The label was revived in 1995 for blues and soft rock releases. This remained so, even after the 1998 merger with parent Universal Music Group and PolyGram and being put under the fold of the Verve Music Group, continuing to be Verve's imprint for non-jazz releases. In early 2005, the Blue Thumb imprint was deactivated and was replaced with Verve Forecast to handle such releases. UMG's reissue arm Hip-O Records has reissued several Blue Thumb recordings, including such acts as the Crusaders, Dan Hicks & his Hot Licks and the Pointer Sisters.

Regal Zonophone


Regal Zonophone Records was a British record label formed in 1932, through a merger of the Regal and Zonophone labels. This followed the merger of those labels' respective parent companies – the Columbia Graphophone Company and the Gramophone Company – to form EMI. At the merger, those records from the Regal Records catalogue were prefixed 'MR' and those from the Zonophone Records catalogue were prefixed 'T'. Record releases after the merger continued using only the 'MR' prefix.
Originally Regal Zonophone handled American releases from Okeh Records, Victor Records and Columbia Records, as well as offering home-grown recordings by artists such as Gracie Fields and George Formby. The label is also known for its releases of Salvation Army (particularly brass band) music.
In the 1950s the Australian division of Regal Zonophone played an important role in the emerging Australian country music genre, signing several emerging country stars including Slim Dusty, Smoky Dawson, Reg Lindsay and Chad Morgan. Slim Dusty's 1957 Regal Zonophone hit "A Pub with No Beer" became the biggest-selling Australian recording ever released up to that time.
EMI revived the Regal Zonophone imprint in 1967 to handle the Essex Music/Straight Ahead producing account that had moved from Deram (after one Procol Harum single and two singles by The Move) and continued well into the early 1970s, with successful producers Denny Cordell and Tony Visconti both having production companies releasing records through the label. During this period the label had both album and single success with artists such as The Move, Procol Harum, Joe Cocker and Tyrannosaurus Rex. During the mid-1970s, many of these production deals ended and, despite a few sporadic releases by Blue Mink, Geordie, Dave Edmunds, and Grunt Futtock (a one-off project featuring Roy Wood, Steve Marriott, Peter Frampton and Andy Bown), EMI stopped using the imprint as a major pop label. Many of the label's artists moved to Fly Records or to the EMI imprint.
Regal Zonophone was revived by EMI in 1985-86 and again at the end of the 1990s as a reissue label. This incarnation of the label is no longer active, as EMI relaunched Regal and Zonophone as separate imprints of Parlophone. In 2013, both Regal and Zonophone were taken over by Warner Music Group after Universal Music Group spun off Parlophone from EMI, at the request of international regulators.

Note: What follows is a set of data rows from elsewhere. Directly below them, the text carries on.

# Values estimated by a neural network for real and hypothetical materials (not simulated directly)

Formula & Space group & System & Method & Remark & Result \\
\hline
potassium(110)/Hf-terminated hafnium diboride (0001) interface & - & - & ML-r2SCAN+rVV10 & this method failed a lab check & ideal work of separation 1.09 J m⁻² \\
ScAlTiO$_5$ & Amm2 & - & ML-r2SCAN & without LO-TO splitting & highest-frequency Γ mode without LO–TO splitting 820 cm-1 \\
BaHSi$_2$Y$_2$O$_8$F & Cm & - & ML-r2SCAN & - & electronic contribution to the dielectric constant from r2SCAN 3.09 \\
tetragonal tungsten disilicide (110)/pyrochlore bismuth ruthenate (111) interface & - & - & ML-r2SCAN+rVV10 & this method failed a lab check & ideal work of separation 2.50 J m⁻² \\
MgGe$_2$O$_5$ & P$\bar{1}$ & N dopant on an O site (N$_\text{O}$) & ML-HSE06 & further charges may be stable & charge-state transition level (0/−1) referenced to the VBM 2.34 eV \\
K$_3$BiBr$_6$ & P2$_1$/c & - & ML-r2SCAN+rVV10 & - & estimated E$_{gap}$ 3.94 eV \\
ordered GaSb$_{0.5}$P$_{0.5}$ & I$\bar{4}$2d & Cr dopant on a Ga site (Cr$_\text{Ga}$) & ML-HSE06 & further charges may be stable & charge-state transition level (+1/0) referenced to the VBM 0.01 eV \\
potassium tellurate(IV) (K$_2$TeO$_3$) & C2/c & (001)-oriented surface & ML-r2SCAN & - & specific surface energy 0.22 J m⁻² \\
Ca$_5$Pb$_2$O$_8$ & Immm & Pb-on-Ca antisite (Pb$_\text{Ca}$) & ML-HSE06 & further charges may be stable & charge-state transition level (+1/0) referenced to the VBM 0.59 eV \\
Hf$_2$ZrAg$_6$ & P6/mmm & neutral vacant Ag site (Va$_\text{Ag}$), μ_Ag at the Ag-rich limit & ML-r2SCAN & - & defect formation energy 1.20 eV \\
BaHf(AsO$_4$)$_2$ & P$\bar{3}$ & - & ML-r2SCAN & - & electronic contribution to the dielectric constant from r2SCAN 3.07 \\
erbium dihydride on a c-BN(001) substrate & - & - & ML-r2SCAN & - & γ$_{int}$ 2.94 J m⁻² \\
Learned estimates of DFT results (not simulated directly).

With ML-DFT-r2SCAN, we obtain for VAl$_2$Ge (P4/mmm) an average interband dielectric loss factor ε″ over the 800–2500 nm band of 33.3. With ML-DFT-r2SCAN, we obtain for La$_2$Zn$_2$GeP (P$\bar{6}$m2) an average interband dielectric loss factor ε″ over the 800–2500 nm band of 12.4. Calculations on ZrCrGe (Pnma) with ML-DFT-r2SCAN yield an average interband dielectric loss factor ε″ over the 800–2500 nm band of 27.0. Calculations on Fe2Pd4AuAl3 (P-4m2) with ML-DFT-r2SCAN yield an average interband dielectric loss factor ε″ over the 800–2500 nm band of 33.5. With ML-DFT-r2SCAN, we obtain for Tb5Ti4Mn4 (I4/m) an average interband dielectric loss factor ε″ over the 800–2500 nm band of 39.3. Calculations on La$_8$Sc$_4$Ni$_9$AgAu$_2$ (P312) with ML-DFT-r2SCAN yield an average interband dielectric loss factor ε″ over the 800–2500 nm band of 40.1. With ML-DFT-r2SCAN, we obtain for Zr$_3$Sc$_2$Nb$_3$In$_3$Ga$_3$B$_2$ (Cmmm) an average interband dielectric loss factor ε″ over the 800–2500 nm band of 27.2. Calculations on La$_3$Ag$_8$Co (Pmmn) with ML-DFT-r2SCAN yield an average interband dielectric loss factor ε″ over the 800–2500 nm band of 44.2.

| compound | space group | method | Re εr at 633 nm wavelength |
|---|---|---|---|
| MnNi₂Sn₁₂Rh₃ | P4/mcc | ML-r2SCAN meta-GGA | -3.1 |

Machine-learning estimates for known or invented materials (not calculations)

Formula & Symmetry & Theory & Result \\
\hline
La$_4$SnS$_7$ & #164 & ML-r²SCAN+rVV10 & elastic constant C$_{33}$ 79 GPa \\
Ba(OH)At & P63mc & ML-DFT-r2SCAN & binding energy of the electron polaron 54 meV \\
KNaO & Cmce & ML-r²SCAN+rVV10 & density ρ 2.49 g/cm³ \\
ErHfZnSi2 & P4/nmm & ML-DFT-r2SCAN & electronic DOS at the Fermi energy 0.363 per eV per atom \\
formula	symmetry	system	theory	remark	result
Al2Si4O11 homobilayer	-	-	ML-r2SCAN+rVV10	this method failed a lab check	interfacial work of separation 0.24 J/m²
1L WSi2N4 supported on IrTe2	-	-	ML-r2SCAN+rVV10	-	Wad (unrelaxed) 0.3 J/m²
Ge35Sb28Te23S14 glass	-	-	ML-r2SCAN+rVV10	a learned potential made the glass	mass density (ρ) 5.3 g/cc
Y3AuTe5	Cmcm	-	ML-r2SCAN, quasi-harmonic to first order	-	r²SCAN orientation-averaged coefficient of linear thermal expansion at 300 K 15 ×10⁻⁶ K⁻¹
As2SSe2	R3m	-	ML-r2SCAN and r2SCAN+rVV10	-	high-frequency relative permittivity 25
C10H20N4O3	P-1	-	ML-r2SCAN+rVV10	-	effective mass of electrons 7 m₀
HoAuSn(110) (F-43m)/HfS2(0001) (P-3m1) stack	-	-	ML-r2SCAN+rVV10	this method failed a lab check	separation work 0.8 J/m²
Ag10Si4O13	P-1	Sr_{Ag}	ML-HSE06 hybrid DFT	further charges may be stable	(0/+1) CTL above the VBM 1.6 eV
Zr3Tl on top of amorphous ZrO2	-	-	ML-r2SCAN meta-GGA	a learned potential made the glass	W_sep (unrelaxed) 3.2 J/m²
ZrFe2Co3Sn6	P2/m	-	ML-r2SCAN meta-GGA	-	formation energy from the elements 0.0 eV atom⁻¹
Mn6Te4Mo2WS20	P3m1	-	ML-r2SCAN+rVV10	-	formation energy from the elements -0.6 eV atom⁻¹
62.9SiO2–34TiO2–3.1Al2O3 glass (mol%)	-	-	ML-r2SCAN+rVV10	a learned potential made the glass	Young's modulus E 68 GPa
Sn2SiS6	Pna2_1	-	ML-r2SCAN+rVV10	-	formation energy from the elements -0.5 eV atom⁻¹
Na4FeAl2Si3O12Br	Cc	-	ML-r2SCAN meta-GGA	-	lattice contribution to the thermal conductivity at 300 K (directional average, single isotope per element, r2SCAN + BTE) 2.6 W/m·K
thallium(I) iodide	Cmcm	-	ML-HSE06 hybrid DFT	-	predicted bandgap energy 2.7 eV
CuV2O6	P-1	-	ML-HSE06, on the structure from r2SCAN+U	-	high-frequency relative permittivity 4.4
65.2HfO2–27.8SiO2–7Nb2O5 glass (mol%)	-	-	ML-r2SCAN meta-GGA	a learned potential made the glass	static dielectric constant 14
LaSeF(0001) (P6_3/mmc)/SrO(100) (Fm-3m) stack	-	-	ML-r2SCAN+rVV10	this method failed a lab check	separation work 0.9 J/m²
Zr6MnGa7Ir3	P4/mbm	Ir/Ga site exchange, charge: 0	ML-r2SCAN meta-GGA	-	E_f (close antisite pair) 1.0 eV
ScMgSn2	P4/mmm	(211) face	ML-RPBE	-	E_ads(H) from RPBE 0.0 eV
MgPdUO6	P312	temperature: 300	ML-r2SCAN meta-GGA	-	lattice contribution to the thermal conductivity at 300 K (directional average, single isotope per element, r2SCAN + BTE) 9 W/m·K
LaTeInO5	Pbam	(120) face	ML-r2SCAN+U	-	surface formation energy 0.7 J/m²
Sc6IrSb2	P-62m	(20-21) face	ML-r2SCAN+rVV10	-	surface formation energy 1.3 J/m²
amorphous Si58Al29B13 oxide	-	-	ML-r2SCAN meta-GGA	a learned potential made the glass	static dielectric constant 4.5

NB Regal Zonophone is one of the few record labels commemorated in song, namely "Magdalene (My Regal Zonophone)" from the album Shine On Brightly by Regal Zonophone artists Procol Harum and mentioned in "Repetition" by the Fall.
Regal Zonophone originally released Thrillington, a 1977 album produced by Paul McCartney, under the pseudonym of Percy "Thrills" Thrillington.